Using the forum thread on a puzzling regexp, answer these three questions briefly.
1. What text does the code print in its else branch?
2. According to thundergnat, what are significant inside character classes?
3. Which character does IanW say would normally mean 0 or more apostrophes?

__GIVEN PASSAGE__:
◆ ◆ ◆ ◆ ◆

Puzzled over rgexp

I

IanW

Can anyone tell me why the following doesn't return "Not standards
compliant"?

my $em = ',[email protected]'; # note the comma in fornt of the email
address
if ($em =~
/^(?!\.)[!\#\$%&'*+-\/=?^_`{|}~.a-zA-Z0-9]+(?<!\.)\@(?!\.)[a-zA-Z0-9-.]+$/)
{
print "Standards compliant";
}
else {
print "Not standards compliant";
}

If you put a '.' or ':' or ';' etc in front of the address it comes back
with not compliant but when it's a comma it comes back as compliant. Is this
a bug or is the fault in my code?

Thanks
Ian
 
T

thundergnat

IanW said:
Can anyone tell me why the following doesn't return "Not standards
compliant"?

my $em = ',[email protected]'; # note the comma in fornt of the email
address
if ($em =~
/^(?!\.)[!\#\$%&'*+-\/=?^_`{|}~.a-zA-Z0-9]+(?<!\.)\@(?!\.)[a-zA-Z0-9-.]+$/)
{
print "Standards compliant";
}
else {
print "Not standards compliant";
}

If you put a '.' or ':' or ';' etc in front of the address it comes back
with not compliant but when it's a comma it comes back as compliant. Is this
a bug or is the fault in my code?

Thanks
Ian

Hyphens are significant inside character classes.

Move the hyphen to the end or beginning of the character class or escape it.
You are including the range [+-\/] in your search which equates to +,-./
 
I

IanW

thundergnat said:
IanW wrote:
/^(?!\.)[!\#\$%&'*+-\/=?^_`{|}~.a-zA-Z0-9]+(?<!\.)\@(?!\.)[a-zA-Z0-9-.]+$/)

Hyphens are significant inside character classes.

I wondered about that except that when I tested each character within the
square brackets to see if it came back with "standards compliant", it did so
when I put a '-' into the local part of the email, which made me think it
hadn't treated it as a special charater on it's own. Like with the * which
would normally mean 0 or more apostrophes but in this case a * comes back as
standards compliant too.. I may not be explaining this very well! Is there
anything else in this context I should escape that I'm not doing?

◆ ◆ ◆ ◆ ◆

__GIVEN DATA__:

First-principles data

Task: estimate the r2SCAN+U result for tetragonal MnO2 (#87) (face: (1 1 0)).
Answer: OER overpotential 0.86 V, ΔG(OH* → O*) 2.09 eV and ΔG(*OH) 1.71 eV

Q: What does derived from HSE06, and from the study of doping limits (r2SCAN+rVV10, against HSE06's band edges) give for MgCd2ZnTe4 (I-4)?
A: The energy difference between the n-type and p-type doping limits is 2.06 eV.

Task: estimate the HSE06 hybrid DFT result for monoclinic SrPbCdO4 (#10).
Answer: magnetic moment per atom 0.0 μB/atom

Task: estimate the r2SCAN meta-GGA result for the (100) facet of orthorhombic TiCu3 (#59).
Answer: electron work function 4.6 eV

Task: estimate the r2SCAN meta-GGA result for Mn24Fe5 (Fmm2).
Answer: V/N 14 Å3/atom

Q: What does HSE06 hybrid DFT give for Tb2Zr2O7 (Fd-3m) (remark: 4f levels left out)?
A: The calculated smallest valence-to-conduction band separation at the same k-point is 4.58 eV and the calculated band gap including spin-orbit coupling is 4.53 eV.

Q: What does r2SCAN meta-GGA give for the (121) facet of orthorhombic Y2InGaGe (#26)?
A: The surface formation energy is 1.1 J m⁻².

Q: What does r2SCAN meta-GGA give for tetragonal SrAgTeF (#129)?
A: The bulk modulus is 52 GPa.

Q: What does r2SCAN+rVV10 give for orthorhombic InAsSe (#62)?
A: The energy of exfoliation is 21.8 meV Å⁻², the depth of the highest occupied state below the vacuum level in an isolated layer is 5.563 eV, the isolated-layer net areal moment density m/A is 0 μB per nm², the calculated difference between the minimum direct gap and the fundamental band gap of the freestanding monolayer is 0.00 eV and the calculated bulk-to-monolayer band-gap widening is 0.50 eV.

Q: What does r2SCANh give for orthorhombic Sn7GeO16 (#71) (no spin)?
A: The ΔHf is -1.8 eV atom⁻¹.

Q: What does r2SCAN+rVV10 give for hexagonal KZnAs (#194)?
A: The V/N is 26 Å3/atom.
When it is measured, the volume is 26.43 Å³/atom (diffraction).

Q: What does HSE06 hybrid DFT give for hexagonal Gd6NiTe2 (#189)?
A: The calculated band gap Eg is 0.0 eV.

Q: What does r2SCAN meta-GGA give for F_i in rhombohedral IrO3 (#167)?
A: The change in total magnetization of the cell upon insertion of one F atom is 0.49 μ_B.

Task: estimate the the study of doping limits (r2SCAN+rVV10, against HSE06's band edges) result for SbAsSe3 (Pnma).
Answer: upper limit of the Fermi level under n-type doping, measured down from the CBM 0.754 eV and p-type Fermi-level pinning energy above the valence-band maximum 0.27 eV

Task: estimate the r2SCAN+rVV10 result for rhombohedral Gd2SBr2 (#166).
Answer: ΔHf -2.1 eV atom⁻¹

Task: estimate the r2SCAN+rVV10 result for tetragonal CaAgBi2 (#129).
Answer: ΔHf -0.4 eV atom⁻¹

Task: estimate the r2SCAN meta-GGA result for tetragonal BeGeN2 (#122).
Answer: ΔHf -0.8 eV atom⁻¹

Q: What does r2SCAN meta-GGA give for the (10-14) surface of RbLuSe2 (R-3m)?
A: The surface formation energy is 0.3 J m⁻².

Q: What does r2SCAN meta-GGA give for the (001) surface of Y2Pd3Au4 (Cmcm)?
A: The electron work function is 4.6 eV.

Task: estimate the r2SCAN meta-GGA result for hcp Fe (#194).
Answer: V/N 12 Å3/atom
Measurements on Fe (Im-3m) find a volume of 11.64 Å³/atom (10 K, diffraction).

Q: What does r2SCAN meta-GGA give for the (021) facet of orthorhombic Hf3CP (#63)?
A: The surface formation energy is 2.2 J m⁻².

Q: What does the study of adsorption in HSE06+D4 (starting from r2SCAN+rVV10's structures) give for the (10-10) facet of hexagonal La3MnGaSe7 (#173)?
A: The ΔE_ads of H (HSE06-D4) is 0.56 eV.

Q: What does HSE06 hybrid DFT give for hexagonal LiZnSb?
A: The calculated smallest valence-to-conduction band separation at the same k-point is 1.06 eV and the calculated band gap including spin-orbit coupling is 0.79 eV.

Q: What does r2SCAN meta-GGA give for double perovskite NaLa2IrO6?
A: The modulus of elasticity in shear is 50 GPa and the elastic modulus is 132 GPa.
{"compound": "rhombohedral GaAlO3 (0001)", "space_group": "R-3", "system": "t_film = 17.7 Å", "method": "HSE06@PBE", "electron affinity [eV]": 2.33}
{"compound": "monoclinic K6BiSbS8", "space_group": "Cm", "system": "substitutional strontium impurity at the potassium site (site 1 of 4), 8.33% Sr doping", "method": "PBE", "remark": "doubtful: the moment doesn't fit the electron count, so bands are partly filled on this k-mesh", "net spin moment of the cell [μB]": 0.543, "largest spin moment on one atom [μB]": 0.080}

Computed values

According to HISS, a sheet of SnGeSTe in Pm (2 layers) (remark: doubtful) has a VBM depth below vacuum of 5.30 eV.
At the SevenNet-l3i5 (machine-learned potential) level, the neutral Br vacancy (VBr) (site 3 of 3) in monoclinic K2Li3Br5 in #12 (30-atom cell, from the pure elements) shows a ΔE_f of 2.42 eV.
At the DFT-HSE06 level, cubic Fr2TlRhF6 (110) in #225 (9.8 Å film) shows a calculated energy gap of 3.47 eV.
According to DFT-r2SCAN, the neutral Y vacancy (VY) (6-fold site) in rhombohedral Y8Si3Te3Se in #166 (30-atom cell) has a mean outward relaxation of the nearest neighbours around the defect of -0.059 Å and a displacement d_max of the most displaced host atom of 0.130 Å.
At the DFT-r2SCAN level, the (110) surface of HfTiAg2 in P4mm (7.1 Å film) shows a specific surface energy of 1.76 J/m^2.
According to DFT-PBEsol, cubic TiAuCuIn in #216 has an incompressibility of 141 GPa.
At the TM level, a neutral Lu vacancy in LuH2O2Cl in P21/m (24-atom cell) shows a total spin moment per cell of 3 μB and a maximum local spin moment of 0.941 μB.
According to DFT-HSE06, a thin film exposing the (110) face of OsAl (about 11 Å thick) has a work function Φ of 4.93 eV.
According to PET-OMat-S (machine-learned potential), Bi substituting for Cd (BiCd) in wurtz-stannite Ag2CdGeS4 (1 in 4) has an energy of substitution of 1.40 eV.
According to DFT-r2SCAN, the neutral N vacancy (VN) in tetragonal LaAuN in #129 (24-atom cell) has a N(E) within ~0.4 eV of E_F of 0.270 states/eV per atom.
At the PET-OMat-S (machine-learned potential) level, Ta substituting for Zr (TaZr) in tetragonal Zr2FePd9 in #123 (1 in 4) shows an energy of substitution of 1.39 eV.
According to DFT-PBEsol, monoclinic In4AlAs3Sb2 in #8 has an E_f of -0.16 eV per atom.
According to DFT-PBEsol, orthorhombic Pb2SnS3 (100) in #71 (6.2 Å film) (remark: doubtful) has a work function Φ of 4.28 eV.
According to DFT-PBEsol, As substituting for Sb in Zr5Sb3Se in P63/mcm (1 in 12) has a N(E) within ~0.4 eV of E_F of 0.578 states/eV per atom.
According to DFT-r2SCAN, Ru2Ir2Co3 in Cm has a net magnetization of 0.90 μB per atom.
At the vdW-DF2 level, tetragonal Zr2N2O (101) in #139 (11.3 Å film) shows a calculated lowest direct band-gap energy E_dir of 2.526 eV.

◆ ◆ ◆ ◆ ◆

__FINAL ANSWER__:
1. "Not standards compliant"
2. Hyphens
3. The * character